The End User: Seamless browsing

By Victoria Shannon International Herald Tribune

WEDNESDAY, DECEMBER 14, 2005

PARIS

Several creative Web sites are using an Internet programming language called Ajax that lets your browser appear to work as instantly as your regular personal computer software, without needing to click through a chain of links or to “refresh” your page to get current information.

The best-known place where this effect can be seen is on Google Maps, where you only have to click and drag the screen, without reloading any data or waiting for new information to be transmitted over the network, to see extended parts of your map.

Several other experiments with Ajax – a term that you don’t need to know any more about than you do about Java – are focused on creating customized home pages. These home pages go way beyond any of the static “personalized” portals that you have been able to create until now.

On these sites, you can not only display headlines, weather and stock prices but also get them from the sites that you prefer. Prefer not to use Google for your search engine? You can plug in Yahoo Search instead. The customization is magnitudes better than in previous iterations. You can adjust colors, box sizes, layout, background pictures and more by just clicking and dragging.
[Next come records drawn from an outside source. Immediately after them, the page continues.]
First-principles data

BeInP (P4/nmm) (constrained to the LiBeP lattice) was studied in DFT-PBE, where its density of electronic states g(E) within roughly 0.2 eV on either side of the Fermi level equals 0.428 states/eV per atom.

HfCo2CaO6 (R32) was studied in BLYP (remark: doubtful), where its hole eff. mass (directional harmonic avg.) equals 1.980 m_0.

Ta5Zr3C8 (R-3m) (+1.6% uniaxial deformation along [0001]) was studied in MACE-MPA-0 (machine-learned potential), where its strain-induced change in total energy equals 4.592 meV atom⁻¹ and its applied uniaxial stress (σ > 0 for tension) equals 7.779 GPa.

Within DFT-r2SCAN, cubic PbTiO3 (Pm-3m) (started as Pmmm) is found to have a ρ_calc of 8.230 g/cm³, an average nearest-neighbor distance ⟨d_NN⟩ of 2.133 Å, a lattice parameter a of 3.940 Å and a minimum nearest-neighbour distance for Pb of 2.786 Å. Measurements on it find a = 3.97 Å (cubic). Measurements on PbTiO3 (P4mm) find a density of 7.78 g/cm³ (ceramic).

HfAl2CaO6 (R32) was studied in MACE-MPA-0+D3(BJ) (machine-learned potential), where its atomic volume equals 10 Å^3/atom.

NbSSe (P6_3mc) (external pressure of 1 GPa) was studied in r²SCAN+D3(BJ), where its density of electronic states g(E) within roughly 0.2 eV on either side of the Fermi level equals 0.918 states/eV per atom.

ordered Ga0.5Al0.5Sb (P-4m2) (external pressure of 4 GPa) was studied in revPBE+D3(BJ), where its calculated lowest direct bandgap equals 0.865 eV.

Within DFT-PBE, Zr2Ga (I4/mcm) is found to have a lattice parameter a of 6.714 Å, a c of 5.446 Å, a ρ_calc of 6.824 g/cm³ and an average nearest-neighbor distance ⟨d_NN⟩ of 2.831 Å. When Zr2Ga (I4/mcm) is measured, a = 6.712, c = 5.443 Å (CuAl2 type).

DFT results

According to SevenNet-l3i5 (machine-learned potential), ordered Cd0.2Zn0.8Se0.8Te0.2 in R3m, rhombohedral has a lowest zone-center optical phonon frequency (negative if imaginary) of 24.67 cm^-1. According to EAM (force field), Au3Ag2 in I4/mmm has a lowest zone-center optical phonon frequency (negative if imaginary) of 46.81 cm^-1. At the DFT (PBEsol) level, LaScPt2Zn in I-4m2, tetragonal shows a lowest zone-center optical phonon frequency (negative if imaginary) of 71.69 cm^-1. At the DFT (PBEsol) level, ordered In0.6Al0.4As0.2Sb0.8 in R3m, rhombohedral (-0.5% isotropic strain within the (0001) plane) shows a lowest zone-center optical phonon frequency (negative if imaginary) of 26.86 cm^-1. At the DFT (PBEsol) level, open-framework Si (Si24) in Cmcm (-1.6% uniaxial strain along [010]) shows a lowest zone-center optical phonon frequency (negative if imaginary) of 53.51 cm^-1. According to DFT (PBEsol), NiAgCu3 in Imm2 (-3% biaxial strain in the (001) plane) has a lowest zone-center optical phonon frequency (negative if imaginary) of 102.8 cm^-1. At the PET-OMAD-S (machine-learned potential) level, SrAuLiSi2 in I-4m2 shows a lowest zone-center optical phonon frequency (negative if imaginary) of 97.60 cm^-1. According to DFT (PBEsol), Fe2GaV in Fm-3m (-0.75% biaxial strain in the (001) plane) has a lowest zone-center optical phonon frequency (negative if imaginary) of 214.1 cm^-1. According to DFT (PBEsol), ordered In0.5Ga0.5Te in I4/mcm, tetragonal (-1.5% [100] uniaxial strain) has a lowest zone-center optical phonon frequency (negative if imaginary) of -44.04 cm^-1. At the DFT (PBEsol) level, CdSnZn2Te4 in I-4, tetragonal (-0.75% [001] uniaxial strain) shows a lowest zone-center optical phonon frequency (negative if imaginary) of 25.38 cm^-1. At the DFT (PBEsol) level, hexagonal CdSe shows a lowest zone-center optical phonon frequency (negative if imaginary) of 32.98 cm^-1. According to DFT-LDA, Rb2Sn2PSb in P3m1 has a lowest zone-center optical phonon frequency (negative if imaginary) of 38.06 cm^-1. At the DFT (PBEsol) level, Ti6SnSb2 in P-62m, hexagonal shows a lowest zone-center optical phonon frequency (negative if imaginary) of 79.57 cm^-1. According to GAM, CsO in Cmce, orthorhombic has a lowest zone-center optical phonon frequency (negative if imaginary) of 32.19 cm^-1, a ⟨ε_∞⟩ of 3.234 and a directionally averaged long-wavelength refractive index of 1.798. According to r2SCAN meta-GGA, SrCu3O4 in Cmmm, orthorhombic (-1% [010] uniaxial strain) has a lowest zone-center optical phonon frequency (negative if imaginary) of 121.8 cm^-1. According to r2SCAN meta-GGA, half-Heusler MgAuSn has a lowest zone-center optical phonon frequency (negative if imaginary) of 131.2 cm^-1.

This is not at all like commercial software that lets you design a Web site, but mere words cannot do justice to the beauty and simplicity of it.

Try it out for yourself on one of the simplest of these sites, called Netvibes, created by a pair of French developers.There, within a minute or two, you can choose which news feeds or blogs to monitor, pick your city for weather forecasts, move around the box for the search engine of your choice, plug in which product you want to monitor in the price finder site, add a list of frequently used bookmarks and write some “sticky” notes to yourself. You can also get your G-mail, Google’s Web-based e-mail service, on this screen.